One way to solve with pyspark sql using functions create_map and explode.

from pyspark.sql import functions as func
#Use `create_map` to create the map of columns with constant 
df = df.withColumn('mapCol', \
                    func.create_map(func.lit('col_1'),df.col_1,
                                    func.lit('col_2'),df.col_2,
                                    func.lit('col_3'),df.col_3
                                   ) 
                  )
#Use explode function to explode the map 
res = df.select('*',func.explode(df.mapCol).alias('col_id','col_value'))
res.show()

The Spark local linear algebra libraries are presently very weak: and they do not include basic operations as the above.

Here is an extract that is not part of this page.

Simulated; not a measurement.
{"formula": "MnMoO4", "space_group": "P2/c", "property": "the electronic and static permittivities, Born charges and optical vibrations at Γ", "method": {"name": "the dielectric response, starting from the crystal as relaxed in r²SCAN0", "program": "our DFT code", "run_in": "r²SCAN, with HSE06's ε∞", "as_run": ["A magnet's response isn't set up here in r²SCAN0, so the crystal was relaxed again in r²SCAN. Its cell is then 1.0% smaller, and its gap on the k-mesh is 1.23 eV."], "in_general": "Perturbation theory gives the electronic permittivity and, except in most magnets, the Born charges. Where it can't take the ground state's functional, another stands in. Harmonic vibrations give the ions' part. Against measurements, r²SCAN's electronic permittivity was typically 5% off (HSE06's 2%), at worst 31% high or 66% low, and the top frequency 3%. Across 120 crystals, r²SCAN's static permittivity was typically 4% off below 20, and 21% above. Our DFT code gives the electrons' response and force constants. A repeat uses VASP. Our own scripts take slopes where runs give only forces or Berry phases, impose symmetry and sum rules, find the modes, and apply Gonze and Lee's formulas.", "caveats": ["Our DFT code calculated the vibrations at Γ and the Born charges in r²SCAN, from the forces and the Berry phases with atoms moved, for the relaxed crystal, in its magnetic order. Perturbation theory here doesn't take that functional with spin, so the electronic permittivity is HSE06's, on the same structure. In our tests HSE06's electronic permittivity was 5% below the measured one in MnO, and 7 to 25% below PBEsol+U's in four oxides.", "This is the dense wolframite form. The usual form is in C2/m, and is calculated apart."]}, "notes": ["Our DFT code calculated the vibrations at Γ and the Born charges in r²SCAN, from the forces and the Berry phases with atoms moved, for the relaxed crystal, in its magnetic order. Perturbation theory here doesn't take that functional with spin, so the electronic permittivity is HSE06's, on the same structure. In our tests HSE06's electronic permittivity was 5% below the measured one in MnO, and 7 to 25% below PBEsol+U's in four oxides."], "values": {"electronic_permittivity": "6.14 (in HSE06, on the structure from r²SCAN)", "static_permittivity": 17.5, "refractive_index": "2.478 (in HSE06, on the structure from r²SCAN)", "birefringence": "0.274 (in HSE06, on the structure from r²SCAN)", "lowest_optical_vibration_at_Γ_in_cm⁻¹": "108 (in r²SCAN)", "highest_vibration_at_Γ_without_the_longitudinal_shift_in_cm⁻¹": "785 (in r²SCAN)", "highest_vibration_at_Γ_with_the_longitudinal_shift_in_cm⁻¹": 849}, "structure": {"cell": {"a": 4.798, "b": 5.744, "c": 4.918, "beta": 90.58}, "sites": [["Mn", "2e", 0, 0.1913, 0.25], ["Mo", "2f", 0.5, 0.6879, 0.25], ["O", "4g", 0.2516, 0.1253, 0.6028], ["O", "4g", 0.2887, 0.398, 0.0507]], "relaxed_in": "r²SCAN0", "starting_structure": "a calculated one from the Materials Project"}, "notes_on_the_results": {"notes": ["A magnet's response isn't set up here in r²SCAN0, so the crystal was relaxed again in r²SCAN. Its cell is then 1.0% smaller, and its gap on the k-mesh is 1.23 eV.", "Electronic permittivity ε∞, with the ions held: 5.39 along b, and from 6.31 to 6.73 in the plane of a and c, with a mean of 6.14. Well below the gap and above the vibrations, the mean gives a refractive index of 2.478, and the birefringence is 0.274.", "Born charges in e, as means over directions: Mn +2.64 (principal values +2.32, +2.43 and +3.16), Mo +6.39 (principal values +5.60, +5.63 and +7.94), O1 −2.02 (principal values −3.81, −1.30 and −0.95), O2 −2.49 (principal values −4.19, −2.33 and −0.96).", "Static permittivity, with the ions free and the cell held: 12.8 along b, and from 16.5 to 23.1 in the plane of a and c, with a mean of 17.5. Of the 11.3 that the ions add to the mean, 2.02 comes from the vibration at 248 cm⁻¹ (kinetic energy 65% O and 31% Mo), 1.71 from that at 539 cm⁻¹ (82% O and 18% Mo) and 1.51 from that at 273 cm⁻¹ (78% O and 12% Mo). The lowest vibration that adds 0.1 or more is at 159 cm⁻¹ (59% O and 35% Mn), and adds 1.05. The polar vibrations' mean frequency, weighted by what each adds and taken over inverse squares, is 261 cm⁻¹.", "Optical vibrations at Γ, without the longitudinal shift, run from 108 to 785 cm⁻¹, and number 33. The lowest one's kinetic energy is 66% Mo, 20% Mn and 13% O, and the highest one's 90% O. With the field that a long polar wave brings, the highest frequency in any direction is 849 cm⁻¹, and that vibration's kinetic energy is 79% O and 21% Mo.", "For comparison, the crystal was relaxed again and calculated wholly in PBEsol, with a U of 3.9 eV on Mn and 4.38 eV on Mo. Its volume there is 2.4% larger. That gives a mean electronic permittivity of 6.31 and a static one of 18.2, with the lowest vibration at 97 cm⁻¹."]}, "run_times": {"this_calculation": ["Our DFT code, r²SCAN single point (24 atoms, 36 k-points, spin-polarised): 26 s on 4 vCPUs (Intel Xeon).", "Our DFT code, r²SCAN single point (24 atoms, 144 k-points, spin-polarised): 16 s on 16 vCPUs (AMD EPYC).", "Our DFT code, r²SCAN relaxation (24 atoms, 36 k-points, spin-polarised, 7 steps): 14 s on 16 vCPUs (AMD EPYC).", "Our DFT code, r²SCAN single point with band energies, 4 runs (24 atoms, 144 k-points, spin-polarised): from 23 s (bands at 50 k-points) to 2.5 min (bands at 94 k-points) on 16 vCPUs, summing to 3.8 min.", "Our DFT code, r²SCAN finite-difference Γ-point phonons with their ground state (24 atoms, 90 k-points, spin-polarised): 18 min on 16 vCPUs (AMD EPYC).", "Our DFT code, r²SCAN single point with Berry-phase polarisation, 19 runs (24 atoms, 224 k-points, spin-polarised): 83 s to 13 min each on 16 vCPUs, summing to 83 min.", "Our DFT code, HSE06 single point (24 atoms, 36 k-points, spin-polarised): 59 s on 16 vCPUs (AMD EPYC).", "Our DFT code, HSE06 DFPT permittivity and Born charges with their ground state (24 atoms, 36 k-points, spin-polarised): 41 min on 32 vCPUs (Intel Xeon).", "Our DFT code, PBEsol+U single point (24 atoms, 36 k-points, spin-polarised): 23 s on 4 vCPUs (Intel Xeon).", "Our DFT code, PBEsol+U single point (24 atoms, 144 k-points, spin-polarised): 14 s on 16 vCPUs (AMD EPYC).", "Our DFT code, PBEsol+U relaxation (24 atoms, 36 k-points, spin-polarised, 7 steps): 12 s on 16 vCPUs (AMD EPYC).", "Our DFT code, PBEsol+U single point with band energies, 3 runs (24 atoms, 144 k-points, spin-polarised): from 19 s (bands at 20 k-points) to 30 s (bands at 94 k-points) on 16 vCPUs (AMD EPYC), summing to 70 s.", "Our DFT code, PBEsol+U DFPT Γ-point phonons, permittivity and Born charges with their ground state (24 atoms, 75 k-points, 144-point k-mesh for the field's response in a reduced basis, spin-polarised): 32 min on 16 vCPUs (AMD EPYC).", "Together these used 59 vCPU-hours."]}}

There is a JIRA for fixing this for Spark 2.1 - but that will not help you today.

Something to consider: performing a transpose will likely require completely shuffling the data.

For now you will need to write RDD code directly. I have written transpose in scala - but not in python. Here is the scala version:

 def transpose(mat: DMatrix) = {
    val nCols = mat(0).length
    val matT = mat
      .flatten
      .zipWithIndex
      .groupBy {
      _._2 % nCols
    }
      .toSeq.sortBy {
      _._1
    }
      .map(_._2)
      .map(_.map(_._1))
      .toArray
    matT
  }

So you can convert that to python for your use. I do not have bandwidth to write/test that at this particular moment: let me know if you were unable to do that conversion.

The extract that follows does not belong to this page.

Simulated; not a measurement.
{"formula": "Fr2AmTe3O12", "space_group": "R-3m", "property": "electric field gradients and quadrupole couplings", "method": {"name": "r²SCAN", "program": "dft", "known_error": "In our tests on 74 crystals, none a known magnet or with a U, 83 quadrupole couplings lay typically 10% from the measured ones, but small ones can be far off, and in four salts with nearly degenerate d orbitals Fe's Mössbauer splittings were mostly 1.6 to 3 times too large."}, "notes": ["The gradients are for atoms at rest. Vzz is the tensor's principal value of largest size. A coupling is the size of eQVzz/h, for the isotope's tabulated quadrupole moment Q (Stone, IAEA, INDC(NDS)-0833, 2021). A site's number counts its element's sites in the structure's order.", "Spin–orbit coupling is left out, which can move the gradients at and beside Am and Te. In our tests it moved some heavy elements' by next to nothing, and Bi's in Bi₂Se₃ by over half.", "We haven't compared a gradient at Fr with measurement, so the known error doesn't cover it.", "The gradients are those of the magnetic state, whose order, uneven filling of the orbitals or slight distortion can give a site a gradient or an asymmetry that the structure's symmetry forbids. Where it makes a site's atoms differ, the largest is given. An NQR line leaves out the hyperfine field of that order, which would split it.", "The remaining notes are on the crystal's structure and ground state.", "Nearly all the compounds of Am and Fr from which the hull is built are copies of like elements' compounds, so a missing competing phase is likelier than usual.", "A partly filled 5f shell has several states in r²SCAN, and a calculation can end in one that is up to 0.1 eV per atom above the lowest, with another gap and another ranking of the magnetic orders. In our tests against measurement, r²SCAN bound trivalent americium too weakly, by about 0.8 eV for each Am atom, and tetravalent by 0.4. So it can make americium divalent where it really isn't.", "The ground state's moments on americium are the spins alone, without the orbital moments that spin–orbit coupling brings. In trivalent americium, the usual kind, the orbital moment cancels the spin, so americium may really have no moment.", "r²SCAN puts the filled 5f levels of americium too high and the empty ones too low, so the real gap may be much wider than r²SCAN's, as it was by 1.5 to 2 eV in our tests of three dioxides.", "With spin–orbit coupling a gap in r²SCAN is usually too narrow, so it needn't be nearer the real one than the gap without.", "r²SCAN can choose the wrong magnetic order, or give one to a crystal that really has none."], "caution": "The crystal's structure or ground state is in some doubt; see the notes after the results.", "values": {"sites": {"Fr": {"Vzz_1e21_V_per_m2": -6.42, "asymmetry": 0.0}, "Am": {"Vzz_1e21_V_per_m2": null}, "Te": {"Vzz_1e21_V_per_m2": -18.3, "asymmetry": 0.31}, "O1": {"Vzz_1e21_V_per_m2": 14.6, "asymmetry": 0.51, "Vzz_axis": "at right angles to c", "isotope": "17O", "quadrupole_coupling_size_MHz": 9.07, "highest_NQR_line_MHz": 2.6}, "O2": {"Vzz_1e21_V_per_m2": 12.7, "asymmetry": 0.23, "Vzz_axis": "towards a neighbouring Te", "isotope": "17O", "quadrupole_coupling_size_MHz": 7.87, "highest_NQR_line_MHz": 2.34}}}, "structure": {"cell": {"a": 7.289, "c": 19.225}, "sites": [["Fr", "6c", 0, 0, 0.3779], ["Am", "3a", 0, 0, 0], ["Te", "9d", 0.5, 0, 0.5], ["O", "18h", 0.1304, 0.8696, 0.1851], ["O", "18h", 0.1361, 0.8639, 0.9292]], "relaxed_in": "r²SCAN", "starting_structure": "a guess, made by putting other elements into another crystal's structure, with its cell estimated from like compounds, by learned potentials and a fit to DFT's volumes"}, "ground_state": {"method": "r²SCAN", "program": "dft", "energy_above_hull_meV_per_atom": 0, "magnetic_order": "antiferromagnetic"}, "notes_on_the_results": {"notes": ["In 10²¹ V/m², Vzz comes out as −43.8 (asymmetry 0.00) at Am. That isn't given as a value, since the f shell may be partly filled, and this calculation can't be relied on for which of its orbitals are filled.", "By Löwdin's projections, O1's p orbital along the axis of Vzz holds 1.44 electrons, and the two across it 1.83 each on average; O2's p orbital along the axis of Vzz holds 1.45 electrons, and the two across it 1.78 each on average. These counts move charge from anions to cations, so they compare only between sites with like neighbours, and to about 0.03 electron. In our tests such counts followed large changes of a gradient, but not always those of about 10%.", "The remaining notes are on the crystal's structure and ground state.", "The ground state's band edges weren't searched for again with spin–orbit coupling, so its gap with that may be too wide."]}, "run_times": {"this_property": ["r²SCAN single point with electric field gradients (36 atoms, 64 k-points, spin-polarised): 66 s on 16 vCPUs (Intel Xeon).", "r²SCAN single point (36 atoms, 64 k-points, spin-polarised): 89 s on 16 vCPUs (Intel Xeon).", "Together these used 41 vCPU-minutes."]}}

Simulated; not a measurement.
{"molecule": "NiCpH", "what": "The cross section and rate for the ionisation of (cyclopentadienyl)hydridonickel by electrons, with its polarisability, in the gas", "formula": "C5H6Ni", "ligands": {"Cp": "cyclopentadienyl"}, "about": "Each species is calculated as one molecule in vacuum, in its lowest form found. Molecules are chosen to fill series, and some have never been made.", "series": ["The ions of MCpH, in the gas", "The ions of NiHX, in the gas", "The ions of NiCpX, in the gas", "The ions of NiCp₂₋ₙHₙ, in the gas"], "method": {"structure": "The lowest form found of the neutral, a triplet, from starts that the learned potential OrbMol-v2 proposed. It was relaxed in ωB97X-D3(BJ), in PySCF.", "cross_section": "The binary-encounter-Bethe (BEB) model of Kim and Rudd (Phys. Rev. A 50, 3954), a formula with no fitted constant, on the binding and kinetic energies of Hartree–Fock orbitals from PySCF 2.15.1. Those are in def2-TZVP. The highest level is moved to ωB97M-V's vertical ionisation energy, and the others keep Hartree–Fock's, which are often too deep. The rates depend strongly on those levels, so they're rougher than the peak. It's the total over all the ions that a collision gives, but leaves out excitation followed by autoionisation. Atoms beyond Ne have that basis uncontracted, and SBKJC core potentials, after Huo and Kim (Chem. Phys. Lett. 319, 576). Ionisation from those cores is left out. With a transition metal, Hartree–Fock can settle in another electronic state than DFT's, which wasn't tested for here. Where a repeat of such a molecule found another state, the peak moved by up to 14%.", "dipole_and_polarisability": "ωB97M-V without its VV10 term, in PySCF, with all electrons in x2c-TZVPPall and diffuse functions. The polarisability is the electronic part alone, from the dipole in small static fields."}, "checks_against_measurements": ["On 1 measured peak cross section of a transition metal's compound, BEB is off by 0.30 Å² (2.0%), but that is too few to judge.", "The rates, and the cross sections away from the peak, aren't checked.", "On 16 measured polarisabilities (of hydrides, halides, three metallocenes and OsO4), ωB97M-V is off by a mean of 0.31 Å³ (3.6%), which passes the limit of 6% that was set beforehand, as do its trends. It had no case like this one, so this counts as unchecked."], "doubts": ["Some of these results are doubtful; see the notes after them."], "vertical_ionisation_energy_eV": {"ωB97M-V": 8.5, "PBE0-D3(BJ)": 8.41, "r²SCAN-D4": 8.15, "B2GP-PLYP-D3(BJ)": 8.71, "CCSD(T)": 8.47}, "Hartree–Fock_orbitals_[binding_eV,kinetic_eV,electrons]": [[8.9, 35.4, 2, "moved to the ionisation energy"], [9.4, 34.4, 2], [10.4, 19.9, 1], [11.1, 23.5, 1], [14.6, 39.9, 4], [15.2, 42.8, 2], [15.2, 53.1, 1], [15.3, 40.0, 1], [15.4, 52.8, 1], [15.4, 30.5, 1], [16.5, 209.1, 2], [17.1, 197.6, 1], [18.5, 185.7, 1], [18.6, 221.0, 2], [19.8, 44.0, 1], [20.2, 111.5, 1], [20.4, 164.0, 2], [20.5, 38.4, 2], [20.7, 113.3, 2], [26.6, 43.4, 4], [32.5, 38.3, 2], [86.1, 125.7, 3], [93.0, 127.6, 3], [132.7, 66.3, 1], [138.5, 66.9, 1], [305.9, 435.9, 10]], "BEB_cross_section_Å²": {"10 eV": 0.365, "12 eV": 1.22, "15 eV": 2.51, "20 eV": 5.12, "30 eV": 9.06, "50 eV": 12.5, "70 eV": 13.3, "100 eV": 13.1, "200 eV": 10.8, "500 eV": 6.69, "1000 eV": 4.17}, "its_peak": {"eV": 78, "Å²": 13.4}, "BEB_rate_coefficient_for_Maxwellian_electrons_m³_per_s": {"kT = 2 eV": {"value": 5.7e-16, "with_the_methods'_highest_and_lowest_ionisation_energies": [5.3e-16, 6.5e-16]}, "kT = 3 eV": {"value": 3.7e-15, "with_the_methods'_highest_and_lowest_ionisation_energies": [3.6e-15, 4e-15]}, "kT = 5 eV": {"value": 2e-14, "with_the_methods'_highest_and_lowest_ionisation_energies": [2e-14, 2.1e-14]}, "kT = 10 eV": {"value": 9.6e-14, "with_the_methods'_highest_and_lowest_ionisation_energies": [9.4e-14, 9.8e-14]}}, "in_ωB97M-V": {"dipole_moment_D": 1.97, "mean_polarisability_Å³": 11.9}, "atoms_in_ωB97X-D3(BJ)_Å": "Ni 0.000 0.000 0.000; C 1.768 -0.356 1.187; C 2.072 0.581 0.169; C 1.259 1.730 0.374; C 0.463 1.505 1.524; C 0.766 0.213 2.021; H 2.209 -1.336 1.300; H 2.786 0.442 -0.630; H 1.239 2.612 -0.249; H -0.286 2.175 1.917; H 0.305 -0.264 2.873; H -1.484 0.022 -0.420", "notes_on_the_results": {"doubts": ["In ωB97M-V, NiCpH⁺ at the neutral's structure is a mixture of spins (⟨S²⟩ is 1.04, against 0.75 for a pure doublet), and no energy is corrected for that."]}, "run_times": ["ωB97X-D3(BJ) relaxations of a neutral species, with its vibrations, and its single points in four functionals and with spin–orbit coupling, and its ions at that structure, its Hartree–Fock orbitals and its dipole in small fields, in PySCF (12 atoms): 1,574 s on 8 vCPUs (AMD EPYC)."]}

At the least - the following are readily converted to python.

• zipWithIndex --> enumerate() (python equivalent - credit to @zero323)
• map --> [someOperation(x) for x in ..]
• groupBy --> itertools.groupBy()

Here is the implementation for flatten which does not have a python equivalent:

  def flatten(L):
        for item in L:
            try:
                for i in flatten(item):
                    yield i
            except TypeError:
                yield item

So you should be able to put those together for a solution.